Confession


Every now and then I ponder life and all the events that occur within the short time span of our presence. Needless to say I constantly come to the conclusion that life is hard. Very hard, in very different ways for everyone.

Take me for example, for some strange reason I most of the time care more about the wants and needs of others than those of my own. As a result I mostly give in to others. With as a logical result that I often feel miserable.
It is only since a short while that I came to realize this because (and this really is the irony of it all) some of the people around me pointed me out this fact.

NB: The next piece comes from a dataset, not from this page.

Machine-learning estimates, not calculations

At the estimated r²SCAN+rVV10 level, Pm-3m TiIr3(111) on R-3m TlBiTe2(0001) (remark: this method failed a lab check: work of separation) shows a work of separation (WoS) of 0.9 J/m². According to estimated r²SCAN+rVV10, I41/amd YSi2(101) on Pnma Sr2Si(001) (remark: this method failed a lab check: work of separation) has a work of separation (WoS) of 1.2 J/m². According to estimated r²SCAN+rVV10, P63/mmc TaS2(0001) on Cmc21 Ag5SbS4(110) (remark: this method failed a lab check: work of separation) has a work of separation (WoS) of 0.3 J/m². At the estimated r²SCAN+rVV10 level, P63/mmc La(0001) on I-42d AgGaS2(101) (remark: this method failed a lab check: work of separation) shows a work of separation (WoS) of 2.2 J/m². According to estimated r²SCAN+rVV10, I4/mmm NbGa3(112) on P63/m Nb3Te4(10-10) has a work of separation (WoS) of 1.5 J/m². At the estimated r²SCAN+rVV10 level, P63/mcm Ti5Si3(0001) on P63/m Ti3Se4(10-10) shows a work of separation (WoS) of 2.1 J/m². At the estimated r²SCAN+rVV10 level, the Sc₅Si₃(0001)/Sb(0001) interface shows a work of separation (WoS) of 1.8 J/m². According to estimated r²SCAN+rVV10, Im-3m Fe(110) on Pm-3m KHgF3(100) (remark: this method failed a lab check: work of separation) has a work of separation (WoS) of 2.5 J/m².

There were some events in my life when I let people down. People that I really cared for. And I guess that is the main reason why I do these things. I simply afraid to hurt others and maybe even more that they will get angry with me.
Truth being said, that’s kinda hard. Specially when I’m around people that I do not know all that well. I try to mind my words and most of the time also opinion. Which results in the fact that I’m being someone else that I actually am sometimes.

There is a bright spot however. I have a few, I may say, caring friends. Who are willing to listen to my, sometimes, idiotic, neverending flow of depressed stories.
They do this without ever giving up on me, which is truthfully, amazing.

Because of this, hereby a word of thank to all of those who haven’t given up on me, listened to me and care for me. And Thank “you” for taking the time of wasting 10 minutes of your life to read this.

Morale of this story:
Always be yourself, make your own constitution an swear by it, live by it (within the limits of the acceptable ofcourse). Inspire others by it, but do not force them into it. Be truthful and upright.